ASSIGNMENT: Please copy, exactly as they appear below, the lines from the one containing "cubic Rh4Ca3Ge4 (I-43m, No." through the one containing "Answer: energy of formation -0.64 eV per atom".

(Saved entries)

━━━━━━

Computed values

SrNiSi2O6 (C2/c) | r²SCAN+U | bulk modulus B: 128 GPa
NiCrN2 (I-42d) | r2SCAN | bare Drude plasma energy: 2.78 eV | smallest principal Drude plasma energy ħω_p: 2.71 eV | lowest plasmon excitation energy: 10.41 eV | solar-weighted absorptance of an optically thick sample: 50 % | visible light transmission (VLT) through a 10 nm film: 25 % | width of the hyperbolic region: 0.00 eV
NaBiCd2Cl8 (P2/m) | r²SCAN+rVV10 | electron effective mass for density of states calculations: 1.1 m_e | effective density of states in the conduction band at room temperature: 2.7e+19 per cm³ | energy separation to the next conduction band: 0.64 eV | effective mass of a hole (m*_h): 2.1 m_e | hole density-of-states effective mass: 3.5 m_e | valence-band effective DOS at room temperature: 1.7e+20 per cm³
cubic Rh4Ca3Ge4 (I-43m, No. 217) | r2SCAN | bulk modulus B: 112 GPa
rhombohedral MgRb4Br6 (R-3c, No. 167) | r²SCAN+rVV10 | Br NQCC (absolute value): 73.8 MHz | highest zero-field quadrupole resonance frequency of the Br nuclei: 37.3 MHz
K6MnTe4 (P63mc) | r²SCAN+rVV10 | magnetic moment per atom: 0.00 μ_B/atom
tetragonal ReHo2O5 (I4/m, No. 87) | r2SCAN | volume: 12.8 Å³ per atom
monoclinic CuMgS2O8 (P21/c, No. 14) | r²SCAN shifted to the HSE06 gap | long-wavelength refractive index: 1.66 | high-frequency dielectric constant ε_∞: 2.75 | real part of the complex refractive index at 589 nm: 1.68 | long-wavelength birefringence: 0.078 | birefringence value (Δn) at λ = 589 nm: 0.096 | Abbe number: 35
cubic InZnYCa (F-43m, No. 216) | r2SCAN | plasma frequency: 4.05 eV | √⟨v_F²⟩: 6.34 ×10⁵ m/s | ρλ: 20.3 ×10⁻¹⁶ Ω m²
hexagonal Zn2Ni3La (P6/mmm, No. 191) | r2SCAN | bulk modulus B: 121 GPa
monoclinic AlIn2 (C2/c, No. 15) | r2SCAN | ρ × λ (worst axis): 8.79 ×10⁻¹⁶ Ω m²
orthorhombic FeCuPb2Sr2O6 (Pmc21, No. 26) | r²SCAN+U | effective mass of electrons: 0.85 m_e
Task: estimate the r2SCAN+rVV10 result for triclinic NaMo₃Tc₃Te₃Se₅ (P1, no. 1).
Answer: energy of formation -0.64 eV per atom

## the reaction Ru(C6H6)(chd)(g) + 12 HCOOH(g) → Ru(s) + 24 CO(g) + 19 H2(g), chd: 1,3-cyclohexadiene
CCSD(T) with measured sublimation enthalpies results
reaction enthalpy ΔH at T = 298 K: 16.37 eV

## reaction 4/3 AlH3(N(CH3)3)(g) + MoBr4(g) → Mo(s) + 4/3 AlBr3(g) + 4/3 N(CH3)3(g) + 2 H2(g)
ωB97M-V with measured sublimation enthalpies results
remark: this method missed its lab check
reaction enthalpy ΔH at T = 298 K: -4.26 eV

[HSE06] purple plague (AuAl2) [Fm-3m]: atomic volume = 18.2 Å³ per atom; vs expt.: volume 18.00 Å³/atom (diffraction)
[SevenNet-0 (machine-learned potential)] TiPtCu2 [Cmcm]: E_f = -0.48 eV atom⁻¹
DFT results

formula; space group; theory; surface energy [J/m²]
(10-1) Ti3TaOs5Ge surface; P21/m; DFT-r2SCAN; 2.72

formula & symmetry & functional & calculated E$_{g}$ (direct) [eV] & lab value \\
\hline
Se & P3$_{1}$21 & revPBE+D3(BJ) & 0.373 & smallest direct gap = 1.95 eV (at an unstated temperature) \\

━━━━━━

EXERCISE OUTPUT:
cubic Rh4Ca3Ge4 (I-43m, No. 217) | r2SCAN | bulk modulus B: 112 GPa
rhombohedral MgRb4Br6 (R-3c, No. 167) | r²SCAN+rVV10 | Br NQCC (absolute value): 73.8 MHz | highest zero-field quadrupole resonance frequency of the Br nuclei: 37.3 MHz
K6MnTe4 (P63mc) | r²SCAN+rVV10 | magnetic moment per atom: 0.00 μ_B/atom
tetragonal ReHo2O5 (I4/m, No. 87) | r2SCAN | volume: 12.8 Å³ per atom
monoclinic CuMgS2O8 (P21/c, No. 14) | r²SCAN shifted to the HSE06 gap | long-wavelength refractive index: 1.66 | high-frequency dielectric constant ε_∞: 2.75 | real part of the complex refractive index at 589 nm: 1.68 | long-wavelength birefringence: 0.078 | birefringence value (Δn) at λ = 589 nm: 0.096 | Abbe number: 35
cubic InZnYCa (F-43m, No. 216) | r2SCAN | plasma frequency: 4.05 eV | √⟨v_F²⟩: 6.34 ×10⁵ m/s | ρλ: 20.3 ×10⁻¹⁶ Ω m²
hexagonal Zn2Ni3La (P6/mmm, No. 191) | r2SCAN | bulk modulus B: 121 GPa
monoclinic AlIn2 (C2/c, No. 15) | r2SCAN | ρ × λ (worst axis): 8.79 ×10⁻¹⁶ Ω m²
orthorhombic FeCuPb2Sr2O6 (Pmc21, No. 26) | r²SCAN+U | effective mass of electrons: 0.85 m_e
Task: estimate the r2SCAN+rVV10 result for triclinic NaMo₃Tc₃Te₃Se₅ (P1, no. 1).
Answer: energy of formation -0.64 eV per atom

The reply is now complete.